Enhance model performance through in-context learning:

  • Input-Output Pairs: Provide example input-output pairs to guide model behavior.

  • Few-Shot Learning: Add multiple examples to help the model understand desired response patterns.

  • Example Management: Add, edit, or remove examples to refine model responses.

  • Dynamic Testing: See how different examples affect model outputs in real-time.

Tools#

Expand the capabilities of large language models by enabling access to external data and functionalities:

  • Tool Integration: Add tools that allow models to access external APIs, databases, or services.

  • Enhanced Functionality: Enable models to perform actions beyond text generation, such as retrieving real-time data or executing functions.

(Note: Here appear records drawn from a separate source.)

Relaxed surfaces of CuAl (P213)

Miller indices refer to the conventional cell with roughly a = 4.8 Å. A slab's termination, or an adsorbate's site, needn't be the most stable one. Unless it was free, the lattice is the bulk crystal's, which may come from another functional.

A (210) slab (20 Al and 20 Cu atoms), relaxed in r2SCAN:
40
Lattice="4.7414 0 0 0 10.602 0 0 0 23.2598" pbc="T T F"
Al 0.894 8.445 7.155
Al 1.322 0.494 7.339
Al 3.896 2.058 7.336
Cu 1.608 2.988 7.372
Cu 0.837 5.944 7.36
Al 3.252 4.85 7.491
Cu 3.265 7.346 7.507
Cu 3.588 9.988 7.515
Al 0.794 4.29 9.228
Al 1.695 6.997 9.446
Cu 1.719 9.495 9.431
Cu 0.662 1.805 9.493
Al 4.109 8.63 9.544
Cu 3.159 3.32 9.63
Al 3.092 0.826 9.674
Cu 4.008 6.073 9.752
Al 0.801 0.141 11.388
Cu 1.565 5.473 11.444
Al 1.606 2.91 11.557
Cu 0.806 8.228 11.599
Al 3.977 4.511 11.703
Cu 3.177 9.796 11.661
Cu 3.936 1.948 11.816
Al 3.171 7.281 11.872
Cu 1.637 1.348 13.508
Cu 0.788 4.101 13.63
Al 0.721 6.595 13.586
Al 1.738 9.394 13.716
Al 4.066 0.424 13.814
Cu 3.033 5.617 13.767
Cu 4.089 8.529 13.829
Al 3.164 3.131 14.032
Cu 1.217 8.036 15.745
Cu 0.894 0.076 15.753
Al 0.882 2.572 15.768
Cu 3.208 1.477 15.9
Cu 3.979 4.434 15.887
Al 1.526 5.363 15.924
Al 3.693 6.927 15.921
Al 3.265 9.579 16.105

A (100) slab (12 Al and 12 Cu atoms), relaxed in r2SCAN:
24
Lattice="4.7414 0 0 0 4.7414 0 0 0 26.9477" pbc="T T F"
Al 0.759 2.163 7.159
Cu 1.724 4.582 7.341
Al 4.095 4.372 7.737
Cu 3.104 1.94 7.95
Cu 0.737 0.971 9.497
Al 1.842 3.36 9.501
Cu 4.229 3.332 10.173
Al 3.127 0.928 10.395
Al 0.627 1.919 11.813
Cu 1.461 4.342 11.836
Al 3.82 3.959 12.731
Cu 2.921 1.574 12.891
Cu 0.551 0.796 14.057
Al 1.45 3.153 14.216
Al 2.997 0.451 15.135
Cu 3.832 2.77 15.112
Al 0.757 1.443 16.553
Cu 1.859 3.78 16.775
Al 4.213 3.752 17.446
Cu 3.107 1.4 17.451
Cu 0.734 0.431 18.998
Al 1.724 2.74 19.211
Cu 4.095 2.53 19.607
Al 3.13 0.208 19.789

A (110) slab (16 Al and 16 Cu atoms), relaxed in r2SCAN:
32
Lattice="4.7414 0 0 0 6.7053 0 0 0 27.2239" pbc="T T F"
Cu 0.865 6.552 7.5
Al 3.215 6.159 7.849
Cu 1.746 4.206 8.074
Al 4.104 3.541 8.266
Al 1.951 1.819 8.487
Cu 4.347 1.216 9.338
Al 0.544 5.648 9.66
Cu 2.934 4.998 10.228
Cu 0.746 3.285 10.443
Al 3.1 2.652 11.005
Cu 1.536 0.746 11.091
Al 3.887 0.051 11.734
Al 1.543 5.052 12.191
Cu 3.924 4.375 12.713
Al 0.579 2.35 12.79
Cu 2.908 1.664 13.402
Cu 0.537 0.013 13.822
Al 2.949 6.032 14.434
Cu 1.553 4.006 14.511
Al 3.914 3.329 15.033
Al 1.516 1.626 15.49
Cu 3.907 0.931 16.132
Al 0.729 5.729 16.218
Cu 3.116 5.097 16.781
Cu 0.564 3.384 16.996
Al 2.915 2.734 17.564
Cu 1.976 0.46 17.886
Al 4.322 6.563 18.737
Al 1.733 4.84 18.958
Cu 4.116 4.176 19.15
Al 0.844 2.222 19.375
Cu 3.236 1.829 19.724

A (111) slab (16 Al and 16 Cu atoms), relaxed in r2SCAN with the first 14 atoms held:
32
Lattice="6.7053 0 0 3.3526 5.807 0 0 0 24.8148" pbc="T T F"
Cu 2.678 0.39 10.634
Cu 5.029 2.124 10.634
Cu 2.351 3.293 10.634
Al 7.372 1.55 11.455
Al 4.362 4.454 11.455
Al 8.382 5.61 11.455
Cu 6.705 3.871 12.27
Al 3.353 1.936 12.545
Cu 1.676 0.189 13.372
Cu 5.704 1.357 13.372
Cu 2.678 4.261 13.372
Al 7.714 2.518 14.193
Al 5.029 3.674 14.193
Al 7.372 5.422 14.193
Al 0 0 7.142
Cu 6.127 2.34 8.07
Cu 8.321 4.136 8.07
Cu 5.668 5.138 8.07
Al 4.357 0.682 8.482
Al 1.764 1.692 8.482
Al 3.936 3.433 8.482
Cu 0 0 9.647
Al 6.705 3.871 9.86
Cu 3.353 1.936 14.914
Al 0 0 15.191
Cu 6.109 2.384 16.189
Cu 8.291 4.098 16.189
Cu 5.716 5.131 16.189
Al 4.357 0.683 16.933
Al 1.765 1.692 16.933
Al 3.935 3.432 16.933
Cu 0 0 17.47

A (210) slab with Cl added as an adsorbate (40 Al, 1 Cl and 40 Cu atoms), relaxed in r2SCAN with the first 40 atoms held:
81
Lattice="9.4827 0 0 0 10.602 0 0 0 23.2598" pbc="T T F"
Al 0.894 8.445 5.905
Al 5.635 8.445 5.905
Al 1.322 0.494 6.089
Al 6.064 0.494 6.089
Al 3.896 2.058 6.086
Al 8.638 2.058 6.086
Cu 1.608 2.988 6.122
Cu 6.349 2.988 6.122
Cu 0.837 5.944 6.11
Cu 5.578 5.944 6.11
Al 3.252 4.85 6.241
Al 7.994 4.85 6.241
Cu 3.265 7.346 6.257
Cu 8.006 7.346 6.257
Cu 3.588 9.988 6.265
Cu 8.329 9.988 6.265
Al 0.794 4.29 7.978
Al 5.535 4.29 7.978
Cu 0.662 1.805 8.243
Cu 5.404 1.805 8.243
Al 1.695 6.997 8.196
Al 6.437 6.997 8.196
Cu 1.719 9.495 8.181
Cu 6.46 9.495 8.181
Al 4.109 8.63 8.294
Al 8.85 8.63 8.294
Al 3.092 0.826 8.424
Al 7.833 0.826 8.424
Cu 3.159 3.32 8.38
Cu 7.9 3.32 8.38
Cu 4.008 6.073 8.502
Cu 8.749 6.073 8.502
Al 0.801 0.141 10.138
Al 5.542 0.141 10.138
Cu 1.565 5.473 10.194
Cu 6.307 5.473 10.194
Al 1.606 2.91 10.307
Al 6.347 2.91 10.307
Cu 0.806 8.228 10.349
Cu 5.547 8.228 10.349
Cu 3.184 9.786 10.404
Cu 7.939 9.779 10.435
Al 3.977 4.518 10.463
Al 8.716 4.516 10.45
Cu 3.936 1.957 10.565
Cu 8.685 1.96 10.556
Al 3.164 7.277 10.613
Al 7.912 7.293 10.672
Cu 1.654 1.335 12.245
Cu 6.403 1.322 12.262
Al 0.695 6.563 12.289
Al 5.434 6.56 12.293
Cu 0.78 4.075 12.378
Cu 5.538 4.079 12.386
Al 1.728 9.39 12.422
Al 6.471 9.391 12.432
Al 4.076 0.41 12.544
Cu 3.019 5.633 12.532
Cu 7.77 5.619 12.54
Al 8.815 0.407 12.55
Cu 4.067 8.497 12.587
Al 3.155 3.131 12.78
Al 7.904 3.124 12.773
Cu 8.814 8.483 12.825
Cu 1.512 7.848 14.328
Cu 0.898 0.028 14.441
Cu 5.98 8.001 14.373
Cu 5.614 0.051 14.499
Al 0.895 2.515 14.504
Al 5.647 2.542 14.509
Cu 3.231 1.451 14.636
Cu 4.011 4.372 14.646
Cu 7.983 1.49 14.653
Cu 8.742 4.377 14.656
Al 1.582 5.271 14.658
Al 6.294 5.354 14.669
Al 3.812 6.844 14.74
Al 8.618 6.833 14.788
Al 3.293 9.551 14.838
Al 7.897 9.65 14.951
Cl 8.559 8.191 16.712

A (210) slab with Cl added as an adsorbate (40 Al, 1 Cl and 40 Cu atoms), relaxed in r2SCAN with the first 40 atoms held:
81
Lattice="9.4827 0 0 0 10.602 0 0 0 23.2598" pbc="T T F"
Al 0.894 8.445 5.905
Al 5.635 8.445 5.905
Al 1.322 0.494 6.089
Al 6.064 0.494 6.089
Al 3.896 2.058 6.086
Al 8.638 2.058 6.086
Cu 1.608 2.988 6.122
Cu 6.349 2.988 6.122
Cu 0.837 5.944 6.11
Cu 5.578 5.944 6.11
Al 3.252 4.85 6.241
Al 7.994 4.85 6.241
Cu 3.265 7.346 6.257
Cu 8.006 7.346 6.257
Cu 3.588 9.988 6.265
Cu 8.329 9.988 6.265
Al 0.794 4.29 7.978
Al 5.535 4.29 7.978
Cu 0.662 1.805 8.243
Cu 5.404 1.805 8.243
Al 1.695 6.997 8.196
Al 6.437 6.997 8.196
Cu 1.719 9.495 8.181
Cu 6.46 9.495 8.181
Al 4.109 8.63 8.294
Al 8.85 8.63 8.294
Al 3.092 0.826 8.424
Al 7.833 0.826 8.424
Cu 3.159 3.32 8.38
Cu 7.9 3.32 8.38
Cu 4.008 6.073 8.502
Cu 8.749 6.073 8.502
Al 0.801 0.141 10.138
Al 5.542 0.141 10.138
Cu 1.565 5.473 10.194
Cu 6.307 5.473 10.194
Al 1.606 2.91 10.307
Al 6.347 2.91 10.307
Cu 0.806 8.228 10.349
Cu 5.547 8.228 10.349
Al 3.969 4.507 10.441
Al 8.721 4.52 10.447
Cu 3.171 9.791 10.39
Cu 7.903 9.781 10.388
Cu 3.949 1.958 10.578
Cu 8.699 1.973 10.561
Al 3.163 7.278 10.607
Al 7.908 7.283 10.626
Cu 6.331 1.35 12.256
Cu 5.519 4.099 12.35
Al 0.695 6.585 12.313
Al 5.444 6.585 12.323
Cu 1.57 1.367 12.357
Cu 0.767 4.077 12.392
Al 1.749 9.366 12.427
Al 8.735 0.422 12.503
Cu 2.998 5.603 12.483
Cu 7.762 5.619 12.507
Cu 4.097 8.535 12.524
Al 6.47 9.385 12.452
Al 4.024 0.422 12.558
Cu 8.838 8.547 12.576
Al 3.148 3.114 12.781
Al 7.867 3.132 12.758
Cu 0.746 10.522 14.381
Cu 5.61 0.081 14.494
Al 5.618 2.602 14.499
Cu 4.008 4.487 14.549
Cu 1.224 8.016 14.478
Cu 5.91 8.046 14.483
Cu 7.866 1.444 14.599
Al 0.718 2.518 14.559
Cu 8.697 4.459 14.6
Al 1.494 5.392 14.645
Al 3.674 6.92 14.627
Cu 3.288 1.439 14.678
Al 6.269 5.387 14.668
Al 8.42 6.945 14.655
Al 3.293 9.516 14.795
Al 7.927 9.563 14.862
Cl 1.861 2.077 16.471

A (210) slab (40 Al and 40 Cu atoms), relaxed in r2SCAN with the first 40 atoms held:
80
Lattice="9.4827 0 0 0 10.602 0 0 0 23.2598" pbc="T T F"
Al 0.894 8.445 5.905
Al 5.635 8.445 5.905
Al 1.322 0.494 6.089
Al 6.064 0.494 6.089
Al 3.896 2.058 6.086
Al 8.638 2.058 6.086
Cu 1.608 2.988 6.122
Cu 6.349 2.988 6.122
Cu 0.837 5.944 6.11
Cu 5.578 5.944 6.11
Al 3.252 4.85 6.241
Al 7.994 4.85 6.241
Cu 3.265 7.346 6.257
Cu 8.006 7.346 6.257
Cu 3.588 9.988 6.265
Cu 8.329 9.988 6.265
Al 0.794 4.29 7.978
Al 5.535 4.29 7.978
Cu 0.662 1.805 8.243
Cu 5.404 1.805 8.243
Al 1.695 6.997 8.196
Al 6.437 6.997 8.196
Cu 1.719 9.495 8.181
Cu 6.46 9.495 8.181
Al 4.109 8.63 8.294
Al 8.85 8.63 8.294
Al 3.092 0.826 8.424
Al 7.833 0.826 8.424
Cu 3.159 3.32 8.38
Cu 7.9 3.32 8.38
Cu 4.008 6.073 8.502
Cu 8.749 6.073 8.502
Al 0.801 0.141 10.138
Al 5.542 0.141 10.138
Cu 1.565 5.473 10.194
Cu 6.307 5.473 10.194
Al 1.606 2.91 10.307
Al 6.347 2.91 10.307
Cu 0.806 8.228 10.349
Cu 5.547 8.228 10.349
Al 3.975 4.512 10.447
Al 8.717 4.513 10.448
Cu 3.177 9.791 10.404
Cu 7.918 9.791 10.404
Cu 3.941 1.955 10.562
Cu 8.683 1.956 10.56
Al 3.166 7.281 10.619
Al 7.907 7.281 10.618
Cu 1.648 1.334 12.25
Cu 6.387 1.336 12.249
Al 0.714 6.588 12.324
Al 5.458 6.59 12.326
Cu 0.783 4.092 12.369
Cu 5.523 4.097 12.369
Al 4.072 0.419 12.549
Al 8.814 0.42 12.547
Cu 3.026 5.612 12.51
Cu 7.768 5.614 12.511
Al 1.745 9.378 12.457
Al 6.486 9.38 12.458
Cu 4.097 8.527 12.564
Cu 8.837 8.529 12.562
Al 3.158 3.129 12.772
Al 7.899 3.129 12.77
Cu 0.892 0.064 14.486
Cu 5.634 0.067 14.486
Al 0.875 2.56 14.496
Al 5.62 2.566 14.497
Cu 1.204 8.031 14.489
Cu 5.948 8.031 14.488
Cu 3.21 1.47 14.634
Cu 7.944 1.468 14.63
Cu 3.98 4.431 14.624
Cu 8.718 4.427 14.624
Al 1.521 5.353 14.663
Al 6.264 5.361 14.666
Al 3.686 6.923 14.661
Al 8.429 6.92 14.662
Al 3.263 9.569 14.839
Al 8.005 9.568 14.837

  • Custom Tools: Configure custom tools specific to your use case or domain.

  • Tool Management: Add, configure, or remove tools to optimize model capabilities.

Hyperparameters#

Tune model behavior by adjusting parameters such as temperature, maximum tokens, and timeout.

  • Temperature: Controls the creativity and randomness of model outputs. Higher values (closer to 2) enable more creative and varied outputs, suitable for tasks such as creative writing. Lower values (closer to 0) produce more deterministic and focused responses. A value within the [0.5, 0.8] range is a good starting point for experimentation.

  • Maximum Tokens: Sets the maximum number of tokens the model can generate in a response. Tokens can be entire words or parts of words. For English, 100 tokens form approximately 75 words on average. Range: 1 to 4096 tokens.

  • Real-Time Adjustment: Modify hyperparameters and immediately see their impact on model responses.


Use Cases#

The following are possible use cases for the Models page:

  • Prompt Engineering: Develop and refine prompts before deploying models in production. Test different phrasings, instructions, and formats to achieve optimal results.

  • Pre-Fine-Tuning Validation: Validate that prompt tuning with examples can achieve your desired outcomes before investing time and resources in full model fine-tuning.

  • Rapid Prototyping: Quickly prototype AI-powered features or applications by testing model behavior with different configurations and use cases.